To run onigrep it is necessary to install the Oniguruma dylib in beforehand. To do this simply
- download the source code from http://www.geocities.jp/kosako3/ oniguruma/archive/onig-5.8.0.tar.gz - untar it - cd in that folder - execute: ./configure make sudo make install
that's it. Normally Oniguruma dylib is installed in /usr/local/lib.
[I believe to use the external dylib is the best choice because Oniguruma will be better and better. So you only have to upgrade the dylib and not onigrep.]
Now you can run onigrep. For help type 'onigrep --help'. Up to now it only reads UTF-8 data from stdin. [Please note, if you did't copy onigrep in a folder listed in $PATH you have to write the entire path to onigrep or if you're in the folder where onigrep is located just type ./onigrep]

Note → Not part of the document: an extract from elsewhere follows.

(Kim et al., 2017 and 2019; Cho et al., 2021). Alloys and the gaps are unchecked.", "properties": {"barrier for holes": {"bar": "missed, with too few cases, an error in a change of 0.43 eV, against a bar of 0.35 and 0.73 for predicting no change, and an error in a value of 0.58 eV, against a bar of 0.17", "least_change_taken_as_resolved": "0.75 eV"}}, "failed": {"barrier for electrons": "an error in a change of 0.83 eV, against a bar of 0.13 and 0.27 for predicting no change"}}, "warnings": "An alloy is one small ordered cell, the interfaces are undoped, and the atoms don't vibrate. Whether a layer could be grown, or would relax its strain, separate or take another structure, is untested. Each bulk layer keeps a centre of inversion, so a ferroelectric is calculated unpolarised. The superlattice's free planes can polarise. In five junctions with a titanate, barring their moves in the plane changed the r²SCAN line-up by up to 0.05 eV. Relaxed in the DFT code's r²SCAN, eleven alloys' lattice constants lay from 0.1% below to 0.8% above the interpolated ones, so an alloy's strains can be out by that much. Two B cations in equal amounts are in rock-salt order, whose gap may be far from a random alloy's. The layers share an AO plane at one interface and a BO₂ plane at the other, and the barriers are the mean of the two. Those planes leave no charge even where the cations' valences differ, so any electron gas is left out.", "definitions": "The barrier for electrons is the second layer's conduction edge less the first's, and that for holes is the first's valence edge less the second's. Of the four methods, the last is the result, and the only one that the check against measurements speaks of. The substrate only sets the lattice in the plane. Strain is positive under tension, against a lattice that in an alloy is interpolated linearly between calculated ones.", "barriers_from_the_first_layer_into_the_second_eV": {"r²SCAN": {"electrons": -2.783, "holes": -0.056}, "HSE06": {"electrons": -2.991, "holes": -0.164}, "dielectric-dependent hybrid": {"electrons": -3.156, "holes": -0.547}, "that hybrid with spin–orbit coupling": {"electrons": -3.167, "holes": -0.517}}, "calculated_alignment": "straddling (type I)", "layers": [{"material": "LaAl₀.₅Lu₀.₅O₃", "is_an_ordered_model_of_an_alloy": true, "strains_along_the_cell_vectors_in_the_plane_percent": [0.0, 0.0], "principal_strains_in_the_plane_percent": [0.0, 0.0], "strain_along_the_growth_percent": 0.48, "mean_bonds_A": {"Al–O": 1.932, "Lu–O": 2.178}, "warning": "The spin–orbit shift of a valence edge with Lu 4f in it is r²SCAN's, and is too large. In LaLuO₃ the DFT code gives 0.21 eV in r²SCAN, and 0.04 eV in the hybrid itself.", "mean_B_O_B_angles_degrees": {"in the plane": 153.1, "across the plane": 151.6}, "electronic_permittivity_r2scan": 4.41, "share_of_exact_exchange": 0.227, "orbitals_of_the_edges_r2scan": {"valence": {"O 2p": 0.799, "Lu 4f": 0.163, "La 5p": 0.017, "La 5d": 0.013}, "conduction": {"O 2s": 0.009, "O 2p": 0.01, "Lu 5d": 0.11, "La 5d": 0.158, "La 4f": 0.71}}, "gap_eV": {"r²SCAN": 4.754, "HSE06": 6.086, "dielectric-dependent hybrid": 6.621, "that hybrid with spin–orbit coupling": 6.499}, "structure_before_relaxing_A": {"symbols": ["O", "O", "O", "O", "O", "O", "O", "O", "O", "O", "O", "O", "Al", "Lu", "Lu", "Al", "La", "La", "La", "La"], "cell": [[5.639, 0.0, 0.0], [0.0, 5.639, 0.0], [0.0, 0.0, 7.974]], "positions": [[1.268775, 1.550725, -0.199369], [4.088275, 1.268775, 0.199369], [1.550725, 4.370225, -0.199369], [4.370225, 4.088275, 0.199369], [0.281923, 0.0, 1.9935], [2.537577, 2.8195, 1.9935], [1.268775, 1.550725, 4.186369], [4.088275, 1.268775, 3.787631], [1.550725, 4.370225, 4.186369], [4.370225, 4.088275, 3.787631], [-0.281923, 0.0, 5.9805], [3.101423, 2.8195, 5.9805], [0.0, 0.0, 0.0], [2.8195, 2.8195, 0.0], [0.0, 0.0, 3.987], [2.8195, 2.8195, 3.987], [2.8195, 0.0, 1.9935], [0.0, 2.8195, 1.9935], [2.8195, 0.0, 5.9805], [0.0, 2.8195, 5.9805]]}, "structure_after_relaxing_A": {"symbols": ["O", "O", "O", "O", "O", "O", "O", "O", "O", "O", "O", "O", "Al", "Lu", "Lu", "Al", "La", "La", "La", "La"], "cell": [[5.639, 0.0, 0.0], [0.0, 5.639, 0.0], [0.082983, 0.0, 8.012117]], "positions": [[1.183431, 1.541755, 7.634683], [4.129536, 1.122831, 0.372074], [1.592446, 4.516169, 7.640042], [4.538552, 4.097245, 0.377434], [0.51026, 0.115535, 1.875644], [2.350731, 2.935035, 2.130415], [1.351528, 1.696669, 4.378133], [3.96144, 1.277745, 3.628624], [1.760543, 4.361255, 4.383492], [4.370455, 3.942331, 3.633984], [5.211723, -0.115535, 6.136473], [3.371252, 2.703965, 5.881702], [0.0, -0.0, 0.0], [2.8195, 2.8195, -0.0], [0.041491, -0.0, 4.006058], [2.860991, 2.8195, 4.006058], [2.891941, -0.182514, 2.016633], [-0.03095, 2.636986, 1.989425], [2.830042,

Some features in short terms: - utf-8 support (that means a '.' is really one Unicode character) - ignore case also works for all Unicode characters, not only for ASCII - you can search across \n; multi-line mode - ignore combining diacritics (for that you have to decompose accented characters according the Unicode canonical decomposition algorithm (I attached such a tool. It is called 'unorm'. For help run 'unorm --help'.) example: echo "Ag̀nes" | ./onigrep -id -i -o "a(.)n"
will output 'g̀'
echo "Ag̀nes" | ./onigrep -i -o "a(.)n"
will output nothing because ǵ is written with two Unicode characters - it is faster than grep in many cases:
try: cat /usr/share/dict/web2 | ./onigrep "y$" -c cat /usr/share/dict/web2 | grep "y$" -c
- option -cl counts the matches per line example: onigrep "\w+" -cl -n How many words per line?
- you can write the regexp without escaping '(', ')', etc. as with grep
Please note, onigrep is still work in progress.
Many thanks in advanced und any feedback (suggestions, bugs, wishes) is welcomed!!
Hans
PS onigrep and unorm will be available for free. PPS One possible meaning of the Japanese word "Oniguruma" is "Devil's wheel" like Textmate's icon ;)
Doesn't work on my MacBook Pro.
dyld: Library not loaded: /usr/local/lib/libonig.2.dylib Referenced from: /usr/local/bin/onigrep Reason: no suitable image found. Did find: /usr/local/lib/libonig.2.dylib: mach-o, but wrong architecture /usr/local/lib/libonig.2.dylib: mach-o, but wrong architecture Trace/BPT trap
:/
On 6/29/07, Hans-Joerg Bibiko bibiko@eva.mpg.de wrote:
Dear all,
I know it is a bit off-topic but I believe it could also be interesting for some TM users ;)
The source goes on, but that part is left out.